This is achieved using both the “LOWERCASE” and “EXTRACT_MATCH” functions. We’ll continue like this until we reach our destination a couple of jumps later.
{
"nodeID": 223170,
"childrenIDs": [],
"nodeType": "BetaActionNode",
"nextResolverNodeID": 223171,
"ruleSourceFile": "mitre_ttps.fl",
"ruleSourceLine": 216,
"ruleSourceColumn": 0,
"ruleName": "eScheduledTaskLaunch",
"ruleID": 998,
"ruleDesc": "Scheduled task launch detected",
"actions": [
{
"actionType": "send",
"betaIndex": 0,
"fieldsToAdd": [
{
"fieldName": [
"suspicion_score"
],
"fieldValue": {
"rvalType": "Literal",
"literalValue": 0
}
},
{
"fieldName": [
"category_id"
],
"fieldValue": {
"rvalType": "Literal",
"literalValue": 201
}
},
{
"fieldName": [
"category_name"

Task item:
In the source text, what rule description is given for the rule named "eScheduledTaskLaunch"? Please give only the description.

Dataset extract:
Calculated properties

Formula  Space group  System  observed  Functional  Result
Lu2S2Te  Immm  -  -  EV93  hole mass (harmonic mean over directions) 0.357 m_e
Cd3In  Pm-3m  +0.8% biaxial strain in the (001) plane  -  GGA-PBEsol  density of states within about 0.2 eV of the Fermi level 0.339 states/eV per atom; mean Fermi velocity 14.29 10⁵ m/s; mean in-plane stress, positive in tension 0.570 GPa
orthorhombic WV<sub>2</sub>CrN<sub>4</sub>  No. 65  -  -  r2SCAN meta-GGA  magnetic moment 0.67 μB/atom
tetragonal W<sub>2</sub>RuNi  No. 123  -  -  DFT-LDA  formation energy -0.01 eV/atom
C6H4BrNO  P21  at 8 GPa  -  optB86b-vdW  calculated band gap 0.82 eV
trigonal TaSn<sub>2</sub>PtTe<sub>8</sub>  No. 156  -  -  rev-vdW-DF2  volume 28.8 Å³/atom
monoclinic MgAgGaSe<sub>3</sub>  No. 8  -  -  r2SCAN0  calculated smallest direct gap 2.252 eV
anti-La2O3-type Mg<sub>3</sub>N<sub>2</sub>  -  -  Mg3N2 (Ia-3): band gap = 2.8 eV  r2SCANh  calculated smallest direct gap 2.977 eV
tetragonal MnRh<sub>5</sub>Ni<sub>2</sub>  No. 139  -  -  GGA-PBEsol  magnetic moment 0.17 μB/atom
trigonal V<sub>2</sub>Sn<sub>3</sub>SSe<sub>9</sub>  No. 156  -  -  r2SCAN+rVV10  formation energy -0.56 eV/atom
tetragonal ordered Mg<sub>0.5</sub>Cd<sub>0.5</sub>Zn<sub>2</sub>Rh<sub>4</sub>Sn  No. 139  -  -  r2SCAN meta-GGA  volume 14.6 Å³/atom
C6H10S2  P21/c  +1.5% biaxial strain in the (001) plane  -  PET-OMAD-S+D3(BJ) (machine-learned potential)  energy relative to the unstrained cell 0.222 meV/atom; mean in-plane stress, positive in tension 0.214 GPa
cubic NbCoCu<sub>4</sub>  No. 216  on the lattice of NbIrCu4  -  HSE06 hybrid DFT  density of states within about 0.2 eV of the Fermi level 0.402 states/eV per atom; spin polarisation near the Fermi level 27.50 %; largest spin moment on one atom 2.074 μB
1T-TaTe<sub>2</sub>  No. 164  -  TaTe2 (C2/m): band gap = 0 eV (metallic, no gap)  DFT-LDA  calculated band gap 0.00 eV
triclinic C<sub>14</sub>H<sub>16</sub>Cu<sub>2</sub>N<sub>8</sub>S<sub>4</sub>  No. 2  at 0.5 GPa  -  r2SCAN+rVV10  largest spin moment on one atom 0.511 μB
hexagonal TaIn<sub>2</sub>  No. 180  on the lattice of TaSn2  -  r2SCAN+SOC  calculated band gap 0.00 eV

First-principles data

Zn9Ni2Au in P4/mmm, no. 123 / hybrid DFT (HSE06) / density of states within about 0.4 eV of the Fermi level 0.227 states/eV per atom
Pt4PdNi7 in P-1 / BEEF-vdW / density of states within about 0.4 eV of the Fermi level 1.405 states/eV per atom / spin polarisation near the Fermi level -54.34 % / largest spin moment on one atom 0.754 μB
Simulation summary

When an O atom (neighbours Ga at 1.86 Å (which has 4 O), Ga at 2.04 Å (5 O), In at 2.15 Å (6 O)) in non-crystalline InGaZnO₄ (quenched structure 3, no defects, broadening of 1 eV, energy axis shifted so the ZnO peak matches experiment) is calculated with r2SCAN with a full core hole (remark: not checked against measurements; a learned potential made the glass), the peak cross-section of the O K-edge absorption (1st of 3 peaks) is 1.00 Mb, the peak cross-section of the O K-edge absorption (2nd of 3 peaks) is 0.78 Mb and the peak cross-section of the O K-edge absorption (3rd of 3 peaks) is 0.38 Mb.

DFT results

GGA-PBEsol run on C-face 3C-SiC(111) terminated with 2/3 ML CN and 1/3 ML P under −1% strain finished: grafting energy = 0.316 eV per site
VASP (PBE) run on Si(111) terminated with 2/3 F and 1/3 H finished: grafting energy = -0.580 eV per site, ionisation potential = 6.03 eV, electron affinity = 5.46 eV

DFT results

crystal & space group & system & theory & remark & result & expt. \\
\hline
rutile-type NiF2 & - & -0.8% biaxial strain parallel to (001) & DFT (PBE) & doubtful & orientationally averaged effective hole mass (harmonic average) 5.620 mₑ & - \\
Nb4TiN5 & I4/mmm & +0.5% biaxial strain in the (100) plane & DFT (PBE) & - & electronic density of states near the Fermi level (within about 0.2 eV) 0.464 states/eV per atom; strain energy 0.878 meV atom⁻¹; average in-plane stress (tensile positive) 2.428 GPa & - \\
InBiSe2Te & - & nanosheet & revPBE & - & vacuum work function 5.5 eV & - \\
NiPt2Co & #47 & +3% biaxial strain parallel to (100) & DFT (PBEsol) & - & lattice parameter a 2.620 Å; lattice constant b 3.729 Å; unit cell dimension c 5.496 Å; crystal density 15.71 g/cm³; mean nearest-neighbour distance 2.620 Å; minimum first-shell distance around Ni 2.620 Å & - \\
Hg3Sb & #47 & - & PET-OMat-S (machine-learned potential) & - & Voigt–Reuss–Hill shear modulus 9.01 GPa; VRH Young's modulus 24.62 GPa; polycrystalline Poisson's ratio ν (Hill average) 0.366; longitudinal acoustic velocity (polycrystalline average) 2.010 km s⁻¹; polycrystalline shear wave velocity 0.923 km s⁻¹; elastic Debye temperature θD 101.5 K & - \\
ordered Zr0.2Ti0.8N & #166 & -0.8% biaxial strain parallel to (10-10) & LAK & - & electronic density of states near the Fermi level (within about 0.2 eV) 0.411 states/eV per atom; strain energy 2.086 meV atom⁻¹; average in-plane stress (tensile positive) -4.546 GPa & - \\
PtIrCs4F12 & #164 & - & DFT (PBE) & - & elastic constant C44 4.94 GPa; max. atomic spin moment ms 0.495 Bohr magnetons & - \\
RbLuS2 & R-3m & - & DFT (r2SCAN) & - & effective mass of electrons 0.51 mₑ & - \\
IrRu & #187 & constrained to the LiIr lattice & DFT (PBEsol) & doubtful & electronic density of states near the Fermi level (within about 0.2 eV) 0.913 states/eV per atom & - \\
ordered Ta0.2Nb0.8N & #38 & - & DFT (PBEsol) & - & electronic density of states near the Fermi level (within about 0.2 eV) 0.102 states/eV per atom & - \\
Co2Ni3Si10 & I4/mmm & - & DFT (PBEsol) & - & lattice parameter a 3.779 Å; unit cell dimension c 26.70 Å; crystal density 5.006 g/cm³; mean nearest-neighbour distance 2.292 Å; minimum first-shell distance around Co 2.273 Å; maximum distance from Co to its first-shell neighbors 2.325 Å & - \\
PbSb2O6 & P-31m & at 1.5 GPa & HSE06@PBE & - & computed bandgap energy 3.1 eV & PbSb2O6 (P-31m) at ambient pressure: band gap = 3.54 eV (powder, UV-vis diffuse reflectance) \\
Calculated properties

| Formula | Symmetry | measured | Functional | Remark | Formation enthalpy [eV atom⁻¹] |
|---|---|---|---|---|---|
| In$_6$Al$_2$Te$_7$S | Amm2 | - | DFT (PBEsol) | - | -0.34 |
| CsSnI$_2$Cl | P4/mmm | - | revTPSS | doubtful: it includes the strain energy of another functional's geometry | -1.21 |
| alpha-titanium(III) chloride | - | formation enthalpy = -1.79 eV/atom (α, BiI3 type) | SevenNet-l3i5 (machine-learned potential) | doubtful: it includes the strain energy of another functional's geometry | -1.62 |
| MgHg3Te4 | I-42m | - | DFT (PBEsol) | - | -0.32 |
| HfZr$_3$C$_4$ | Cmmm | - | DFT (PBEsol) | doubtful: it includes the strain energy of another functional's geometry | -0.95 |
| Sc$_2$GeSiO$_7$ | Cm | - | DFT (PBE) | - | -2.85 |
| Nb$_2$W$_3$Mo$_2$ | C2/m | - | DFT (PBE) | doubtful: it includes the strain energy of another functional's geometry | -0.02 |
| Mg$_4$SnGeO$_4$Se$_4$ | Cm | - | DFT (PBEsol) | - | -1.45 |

Result:
Scheduled task launch detected